President Trump meets this morning with the CEOs of major U.S. corporations who have agreed to sit on his Strategic and Policy Forum—a group led by Blackstone CEO Stephen Schwarzman that includes GM’s Mary Barra, J.P. Morgan’s Jamie Dimon, Disney’s Bob Iger, Pepsi’s Indra Nooyi, IBM’s Ginni Rometty, Walmart’s Doug McMillon and more.

Two weeks into his administration, they all must be feeling the cognitive dissonance of battered children.

On the one hand, Trump has shown them more love and attention in two weeks than his predecessor did in eight years. He has put members of their ranks in top jobs—something the Obama team found nearly impossible to do—installing former Exxon CEO Rex Tillerson at State (Tillerson wooed his new department with humility and humor yesterday) and former Goldman Sachs CEO-in-waiting Gary Cohn as head of the National Economic Council. He has promised lush cuts in corporate taxes, which could among other things enable companies to repatriate the $2 trillion in profits they have locked overseas. And he has promised to slash a regulatory burden that has risen significantly over the last eight years. He will begin to follow through on the regulatory promise today, by issuing an order that guts some of the Dodd-Frank rules that banks find most onerous.

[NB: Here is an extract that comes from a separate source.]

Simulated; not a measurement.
{"formula": "K2HfH6", "space_group": "P-62m", "property": "point defect", "of": {"defect": "Ba on K's site"}, "method": {"name": "r²SCAN supercell at one k-point, searched from several starting structures in PBEsol, corrected for its size, and set against HSE06's band edges", "program": "VASP 6.6.1, with our DFT code for the band edges and the permittivity, and pydefect 0.10.1 for the correction"}, "notes": ["Charges from +1 to −1 were calculated, in a supercell of 81 atoms whose images lie 9.8 Å apart. There, at one mean-value k-point, away from Γ, VASP relaxed eleven defect structures with PBEsol, and then, with r²SCAN, the best at each charge that the defect held. A relaxation stops, often at its first step in the second functional, once it is predicted to gain under 4 meV more in the first or 8 meV in the second, and that gain is counted. One that runs out of steps may have up to 50 meV left. The size correction (after Kumagai and Oba) uses a static permittivity of 5.9 to 8.9 by axis.", "Each charge's spin was chosen at a k-point that splits degenerate levels, and in PBEsol unless another came close there, so a higher one may be the true one. Only the nearest neighbours are listed, so longer bonds may be left out. HSE06 often makes so wide a gap too narrow, by a few tenths of an eV or, in the widest, by over 2 eV, so levels may lie further from one edge or both than is given, and one just inside the true gap may be missed. The edges' error also passes into the formation energies of charged states, and of those with a shallow or localised carrier.", "The remaining notes are on the crystal's structure and ground state.", "The gap in r²SCAN is typically 20 to 30% too narrow, by our tests."], "caution": "Some of these results are doubtful; see the notes after them.", "structure": {"cell": {"a": 6.318, "c": 3.257}, "sites": [["K", "2c", "1/3", "2/3", 0], ["Hf", "1b", 0, 0, 0.5], ["H", "3f", 0.1972, 0, 0], ["H", "3g", 0.6916, 0, 0.5]], "relaxed_in": "r²SCAN", "starting_structure": "a guess, made by putting other elements into another crystal's structure, and relaxing or resizing it with learned potentials"}, "values": {"host_band_gap_eV": 4.88, "stable_charges": [1, 0], "further_charges_may_be_stable": true, "transition_levels": [{"charges": "+1/0", "above_valence_band_eV": 4.06, "below_conduction_band_eV": 0.82}], "formation_energy_with_fermi_level_at_valence_band_top_eV": {"+1": -2.9, "0": 1.17}, "formation_energy_with_fermi_level_in_mid_gap_eV": -0.45, "growth_for_these_energies": {"chemical_potentials_from_elements_at_0_K_eV": {"Ba": -0.78, "K": -0.02}, "in_equilibrium_with": ["solid KH from the Materials Project", "solid BaH₂ from the Materials Project", "solid HfH₂ from the Materials Project"]}, "unpaired_electrons": {"+1": 0, "0": 1}, "capture_of_a_carrier": {"charge_before": 0, "captures": "hole", "zero_phonon_line_eV": 4.06, "relaxation_energy_eV": 0.31, "mean_phonon_energy_meV": 92, "huang_rhys_factor": 3.4, "classical_barrier_to_nonradiative_capture_eV": 11.33, "emission_peak_if_radiative_eV": 3.75, "emission_width_at_300_K_eV": 0.41}}, "ground_state": {"method": "r²SCAN", "program": "our DFT code", "energy_above_hull_meV_per_atom": 0, "magnetic_order": "none"}, "notes_on_the_results": {"notes": ["Aligned by the mean electrostatic potential, HSE06's valence-band top lies 0.40 eV below r²SCAN's, and its conduction-band bottom 0.26 eV above r²SCAN's, whose gap is 4.23 eV with the supercell's settings. These values leave out spin–orbit coupling, which narrows the ground state's gap by 0.10 eV. Unless it is said below, a deep level stays put while those edges move, so its depth changes by that edge's shift.", "At a charge of +1, it has 9 H at 2.60 to 2.65 Å, where K had 9 H at 2.64 to 2.73 Å. At a charge of 0, with one unpaired electron and 62% of the atoms' spin on four Hf and one Ba, it has 9 H at 2.52 to 2.78 Å, where K had 9 H at 2.64 to 2.73 Å. At a charge of −1, with two unpaired electrons and 68% of the atoms' spin on one Ba and six Hf, it has 9 H at 2.60 to 2.69 Å, where K had 9 H at 2.64 to 2.73 Å.", "By these energies the crystal can't form from H₂ at 1000 K and 1 bar (−0.71 eV for H), so the growth that needs the least of that gas is taken, whether or not it is the best.", "At a charge of 0 the defect can capture a hole from the valence-band top, which frees 4.06 eV. The atoms then move, by 1.6 amu^½ Å in mass-weighted distance, and give 0.31 eV to phonons, so the emission peaks at 3.75 eV. Of that relaxation, 0.22 eV is the correction for the cell's size, mostly for the ions' polarisation beyond it. The motion and its forces are only those within the cell. By the forces that set off that motion, the phonons' mean energy is 92 meV, and so the Huang–Rhys factor is 3.4. That makes the band 0.40 eV wide at half its height in the cold, and 0.41 eV at 300 K. The two states' parabolas cross 11.3 eV up, which is the classical barrier to capture without light. Any error in HSE06's gap passes into these energies. Stiff modes rule the phonons' mean energy, so the Huang–Rhys factor is a lower bound. The hole is taken from its band's edge, though by this method it first traps itself in this crystal, by 0.85 eV, which would lower the zero-phonon line by as much. In our tests in GaN, this method's emission peaks were 0.15 to 0.9 eV too low.", "The energy at a charge of −1 turns on whether one of its orbitals shifts with a band edge from r²SCAN to HSE06, so neither that nor its levels are settled. Whether a charge more negative than 0 is stable isn't known, since that turns on an energy that this method can't give.", "These numbers aren't settled, and are only for information. With the Fermi level at the valence-band top, the formation energy came out at 5.77 eV at a charge of −1. Counted from the valence-band top, the runs put the level (0/−1) at 4.60 eV.", "With the Fermi level less than 2.90 eV above the valence-band top its energy is below zero, so it would form until it had pushed the Fermi level back."], "on_the_method": {"known_error": "Twenty donors' levels were 0.15 eV from measured ones on average, but the seven deeper than 0.1 eV were 0.4 off and the worst 1.4; formation energies were 0.5 eV off for Schottky and Frenkel pairs, nearly all in halides, and a like calculation of neutral oxygen vacancies was 0.8 eV off."}}, "run_times": {"this_property": ["Our DFT code, r²SCAN single point (9 atoms, 112 k-points): 7 s on 4 vCPUs (Intel Xeon).", "Our DFT code, HSE06 single point with band energies (9 atoms, 54 k-points, bands at 4 k-points): 17 s on 16 vCPUs (Intel Xeon).", "Our DFT code, r²SCAN single point with band energies (9 atoms, 225 k-points, bands at 4 k-points): 13 s on 4 vCPUs (Intel Xeon).", "Our DFT code, r²SCAN DFPT Γ-point phonons, permittivity and Born charges with their ground state (9 atoms, 112 k-points, further k-points of its own for the field's response): 12 s on 16 vCPUs (Intel Xeon).", "pydefect, finite-size charge corrections, 13 runs: 2 to 3 s each on 4 vCPUs (AMD EPYC), summing to 31 s.", "Its runs, timed or not, include those on the perfect crystal, and any on an element, but not those behind its hull of competing phases."]}}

Yet on the other hand, the President has bullied many of the CEOs with unprecedented threats of unilateral tariffs on their products. He is axing trade agreements that threaten to disrupt their carefully constructed global supply chains. And in a business world where competition for talent has become increasingly intense, he has created a revolt among many of their most talented employees with a poorly executed immigration ban. It was that last move that caused Uber CEO Travis Kalanick to drop off the advisory council yesterday. Meanwhile, Tesla CEO Elon Musk says he will stay on in order to give the new President his views on the matter.

The potential gains from this convoluted dance—reduced regulation and tax reform—still far outweigh the pain—humiliation, bullying, potential trade battles, unsettled workers, etc. But all are watching warily. The wild ride of the first two weeks has made the downside look more frightening, and the upside—at least on the tax front—harder to achieve.